The discussion about email gets a bit more complicated when email is compared to RSS. First, while email is content sent out over an electronic communications system, RSS is a delivery method used for sending out blogs -- and a great many other things. Email travels the Internet by means of SMNP (Simple Mail Transfer Protocol), blogs via RSS (Really Simple Syndication). So to liken email to RSS is to compare apples to kiwis, they are not the same kind of fruit .
That comparison also doesn't do justice the growing importance of RSS as a new delivery mechanism for many kinds of content. RSS has been most associated with blogs whose use it fits ideally. Today RSS feeds alert readers when a new blog post is available. There is no time lost in hunting each site for an update. The use of RSS allows the recipient to follow a great many blogs, reading only those posts of interest.

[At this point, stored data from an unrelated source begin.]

Computed values

Within r2SCAN, alpha-Sr₃(PO₄)₂ in R-3m is found to have a theoretical density of 4.52 g/cm3, a formation energy with respect to competing phases of -48 meV atom⁻¹ and an E_coh per atom of 5.84 eV atom⁻¹. In experiments on it, the density is 4.53 g/cm³ (trigonal).
Fe₄Al₃Ge in Pmmm was studied in r2SCAN, where its theoretical density equals 6.12 g/cm3, its formation energy with respect to competing phases equals 64 meV atom⁻¹, its E_coh per atom equals 4.31 eV atom⁻¹ and its D(EF) equals 0.50 per eV per atom.
Within r2SCAN+rVV10, La₂SnSe in I4₁/amd is found to have a theoretical density of 6.18 g/cm3, a formation energy with respect to competing phases of 11 meV atom⁻¹, an E_coh per atom of 5.26 eV atom⁻¹ and a D(EF) of 0.22 per eV per atom.
Cd₃AsI₃ in Pm was studied in r2SCAN+rVV10, where its theoretical density equals 5.13 g/cm3, its formation energy with respect to competing phases equals 15 meV atom⁻¹ and its E_coh per atom equals 2.13 eV atom⁻¹.
Within r2SCAN, Ta₃Mo₂Os in P-3m1 is found to have a theoretical density of 15.65 g/cm3, a formation energy with respect to competing phases of 0 meV atom⁻¹, an E_coh per atom of 7.58 eV atom⁻¹ and a D(EF) of 0.55 per eV per atom.
Within r2SCAN, CrB-type LuGa is found to have a theoretical density of 9.18 g/cm3, a formation energy with respect to competing phases of -57 meV atom⁻¹, an E_coh per atom of 4.26 eV atom⁻¹ and a D(EF) of 0.53 per eV per atom.
TbMnGe in Pnma was studied in r2SCAN, where its theoretical density equals 7.90 g/cm3, its formation energy with respect to competing phases equals 0 meV atom⁻¹ and its D(EF) equals 0.51 per eV per atom.
K₂TaCl₆ in I4/mmm was studied in r2SCAN, where its theoretical density equals 3.18 g/cm3, its formation energy with respect to competing phases equals 9 meV atom⁻¹ and its E_coh per atom equals 3.83 eV atom⁻¹. In the lab, K2TaCl6 (phase not stated) shows a density of 3.017 g/cm³.
LaVOTe₂ in C2/m was studied in r2SCAN+rVV10, where its theoretical density equals 6.76 g/cm3, its formation energy with respect to competing phases equals 52 meV atom⁻¹, its E_coh per atom equals 5.31 eV atom⁻¹ and its D(EF) equals 0.40 per eV per atom.
Zr2N2S in P63/mmc was studied in r2SCAN+rVV10, where its theoretical density equals 5.56 g/cm3, its formation energy with respect to competing phases equals -187 meV atom⁻¹ and its E_coh per atom equals 6.97 eV atom⁻¹.
SrTe2 in I4/mcm was studied in r2SCAN, where its theoretical density equals 5.39 g/cm3 and its E_coh per atom equals 3.45 eV atom⁻¹.
NaLi₈NSe₃ in Pm-3m was studied in r2SCAN, where its theoretical density equals 2.81 g/cm3, its formation energy with respect to competing phases equals 16 meV atom⁻¹ and its E_coh per atom equals 3.10 eV atom⁻¹.
Within r2SCAN+rVV10, Ca₄Se₃Cl₂ in C2/m is found to have a theoretical density of 3.13 g/cm3, a formation energy with respect to competing phases of 52 meV atom⁻¹ and an E_coh per atom of 4.62 eV atom⁻¹.
NbMnP in Pnma was studied in r2SCAN, where its theoretical density equals 7.34 g/cm3, its formation energy with respect to competing phases equals -68 meV atom⁻¹, its E_coh per atom equals 5.21 eV atom⁻¹ and its D(EF) equals 0.51 per eV per atom.
Within r2SCAN, Cs3AuSn4 in Pmmn is found to have a theoretical density of 5.07 g/cm3, a formation energy with respect to competing phases of -44 meV atom⁻¹ and an E_coh per atom of 2.74 eV atom⁻¹.
Sc₂Pd₅Al in Pbam was studied in r2SCAN, where its theoretical density equals 8.54 g/cm3, its E_coh per atom equals 4.95 eV atom⁻¹ and its D(EF) equals 0.694 per eV per atom.
Within r2SCAN+rVV10, YCl₃ in C2/m is found to have a theoretical density of 2.71 g/cm3, a formation energy with respect to competing phases of 29 meV atom⁻¹ and an E_coh per atom of 4.75 eV atom⁻¹. Experiment gives it a density of 2.67 g/cm³ and a cohesive energy of 4.64 eV per atom (heats of formation).
MgHgCd₂S₄ in I-42m was studied in r2SCAN+rVV10, where its theoretical density equals 4.90 g/cm3, its formation energy with respect to competing phases equals 29 meV atom⁻¹ and its E_coh per atom equals 3.04 eV atom⁻¹.
Within r2SCAN, Zr₃Co₂Zn in P4/mmm is found to have a theoretical density of 7.37 g/cm3, a formation energy with respect to competing phases of 10 meV atom⁻¹, an E_coh per atom of 4.96 eV atom⁻¹ and a D(EF) of 0.43 per eV per atom.
MnGa₂F₆ in C2/c was studied in r2SCAN+U, where its theoretical density equals 3.81 g/cm3 and its formation energy with respect to competing phases equals 30 meV atom⁻¹.
Within r2SCAN, MgZrO3 in R-3 is found to have a theoretical density of 4.68 g/cm3, a formation energy with respect to competing phases of 70 meV atom⁻¹ and an E_coh per atom of 6.55 eV atom⁻¹.
Within r2SCAN, Nd₂ThSi₄ in Immm is found to have a theoretical density of 6.68 g/cm3, a formation energy with respect to competing phases of -8 meV atom⁻¹ and a D(EF) of 0.42 per eV per atom.
Within r2SCAN, GaHf₆N₃ in P2₁/m is found to have a theoretical density of 12.85 g/cm3, a formation energy with respect to competing phases of 104 meV atom⁻¹, an E_coh per atom of 6.80 eV atom⁻¹ and a D(EF) of 0.44 per eV per atom.
Within r2SCAN, MnFeAl in P4/nmm is found to have a theoretical density of 5.70 g/cm3, a formation energy with respect to competing phases of 45 meV atom⁻¹, an E_coh per atom of 4.02 eV atom⁻¹ and a D(EF) of 0.51 per eV per atom.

First-principles data

1. α-quartz silica (space group No. 154), boron-phosphorus pair (B_{Si}–P_{Si}), charge +1, spin 1/2, about C1 symmetry, nucleus: O with 2 Si at 1.61 to 1.62 Å, 4.47 Å from the atom with the most spin: r²SCAN on HSE06 geometries e²qQ/h for ¹⁷O -5.05 MHz, Voronoi spin population of the atom 0.030 electrons
2. Ti(NH2)I* + H* → Ti(NH2)* + HI* on TiN(100) (N/Ti termination): optB88-vdW//rev-vdW-DF2 (remark: the same calculation in rev-vdW-DF2 missed its lab check; no saddle, and the path may rise further; the top lies below the separated reactants or products) top of the proposed energy profile, referenced to the individually adsorbed reactants 2.43 eV
3. pristine W(110), MoO2Cl2 adsorbed on a full inhibitor layer of dichlorodimethylsilane (bound by SiMe2Cl2 → SiC2H6* + 2 Cl*; 2.0 per nm²), less one molecule per cell,, 1.48 nm² surface unit cell, gas-phase pressure of 10 Pa: transition-state theory on optB88-vdW//r²SCAN+rVV10 (remark: not checked against measurements; with estimated vibrations) log10 θ_mol,eq (fractional, non-reactive) at 400 °C 0.0
4. gaseous CuF(NH2), name: amidofluorocopper: CCSD(T)//ωB97X-D3(BJ) (remark: not checked against measurements) vertical IP 10.08 eV, EA (vertical) 2.43 eV, electron affinity (adiabatic) 2.53 eV, anion vertical electron detachment energy (VEDE) 3.14 eV
5. bare AlN(10-10), recoil ejection of N from the surface, kick 25° from the outward normal at a random open azimuth to the N atom, which has 3 N-Al bonds to the surface and is outermost, 0.93 nm² cell at 0 K, one trajectory after a recoil of 10.47 eV: r²SCAN molecular dynamics potential energy change ΔV at 5.4 fs along the trajectory 1.91 eV, potential energy change ΔV at 10.84 fs along the trajectory 4.94 eV, potential energy change ΔV at 18.17 fs along the trajectory 7.15 eV, potential energy change ΔV at 27.54 fs along the trajectory 8.06 eV, potential energy change ΔV at 38.91 fs along the trajectory 8.69 eV, potential energy change ΔV at 54.6 fs along the trajectory 8.90 eV
6. the gas-phase dissociative electron attachment e⁻ + ZnEt(NHtBu) → ZnEt + NHtBu⁻: PBE0-D3(BJ)//ωB97X-D3(BJ) (remark: not checked against measurements) 0 K thermochemical threshold energy 2.55 eV
7. diamond-cubic germanium, interstitial fluorine, N_defect = 1e20 cm^-3, charge state -1, free-carrier scattering omitted: r²SCAN + T-matrix and Boltzmann transport (remark: this method missed its lab check on dopants that give free carriers) defect contribution to the mean phonon scattering rate at 0.5 THz 0.0061 ns⁻¹, defect contribution to the mean phonon scattering rate at 1 THz 0.12 ns⁻¹, defect contribution to the mean phonon scattering rate at 1.5 THz 1.5 ns⁻¹, defect contribution to the mean phonon scattering rate at 2 THz 53 ns⁻¹, defect contribution to the mean phonon scattering rate at 3 THz 26 ns⁻¹, defect contribution to the mean phonon scattering rate at 4 THz 6.8 ns⁻¹
8. gaseous TiOBr2⁺, doublet, cation of: dibromooxotitanium: ωB97X-D3(BJ) Ti Hirshfeld charge 0.90 e, O Hirshfeld charge -0.24 e, partial charge per Br atom (Hirshfeld) 0.17 e, Hirshfeld atomic spin population of titanium 0.00, Hirshfeld atomic spin population of oxygen 0.00, Hirshfeld spin on each Br 0.50
9. reaction Mo(Cp)* + H* → Mo* + CpH* on Si-terminated Mo3Si(110): harmonic transition-state theory on optB88-vdW//rev-vdW-DF2 (remark: the same calculation in rev-vdW-DF2 missed its lab check on barriers; only an estimate, as no saddle converged) base-10 logarithm of the per-site reverse rate constant in s⁻¹ at 300 °C and unit coverages 6.6
10. gaseous MoF(OH), name: fluoro(hydroxo)molybdenum: ωB97M-V//ωB97X-D3(BJ) (remark: not checked against measurements) vertical IP 8.25 eV, adiabatic IP 7.86 eV, EA (vertical) 0.86 eV
11. N DB with three Ga back bonds near the Si3N4/GaN interfaces on the polar faces, 0.8 Å into the GaN from interface 2, the N face, (000-1), of GaN against Si3N4, total charge 0, reaction: N-H + H′2 → N-H′ + HH′: r²SCAN + harmonic transition-state theory (remark: one path at one site in one model; more than one step, with one saddle converged; only H's modes are counted; no tunnelling; not checked against measurements) factor by which the forward reaction is faster with hydrogen than with deuterium at 125 °C 4.1, factor by which the forward reaction is faster with hydrogen than with deuterium at 400 °C 2.4, H/D KIE for the reverse step at 125 °C 4.1, H/D KIE for the reverse step at 400 °C 2.4
12. aqueous cleavage of the Si-Si bond of SiH3-SiH3 (a cluster model of silicon) by HF with acetic acid, with 3 extra waters treated explicitly, 1 mol L⁻¹ preassembled etchant, direct pathway involving no adduct: r²SCAN-D4/SMD//B3LYP-D4 (remark: this method missed its lab check) ΔG‡(25 °C, largest rise from reactants or any earlier minimum) 105.3 kJ/mol, log10(k_Eyring/s⁻¹) per bond at 25 °C with 1 mol/L pre-associated etchant -5.7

But this is just the tip of the iceberg. RSS is also ideal channel for sending out company news, a software update, or a security warning, and it will alert you when new information is in. You can then read what you have been sent at whatever time it is convenient. Because RSS is a "pull" medium, the reader can decide or not to pull the RSS feed in.
RSS also allows the reader to choose exactly the information he or she needs and not every piece of information published. An investor might order financial statements and business news, a distributor, information on a specific product or technology, and an editor, updates on information related to a region or application. RSS is a new electronic delivery system which offers convenience as well as choice.
As as important, RSS can be read by search engines and will effect a company's page rank or "findability" on Google, Yahoo, MSN or any other search engine. I can't overstate the importance of this last benefit as it is not one email shares -- and one which is often overlooked. When you send out a press release, product upgrade, security fix out via RSS search engines will be able to see and point readers to it. Thus, a release sent out over RSS has double value: There first time it is sent out as news and then on an ongoing basis by search engines that will point to the release again and again as the specific subject is searched.
So the discussion should not be about email versus RSS or content versus a delivery mechanism but rather what you can do with content over the Internet that you could never do before.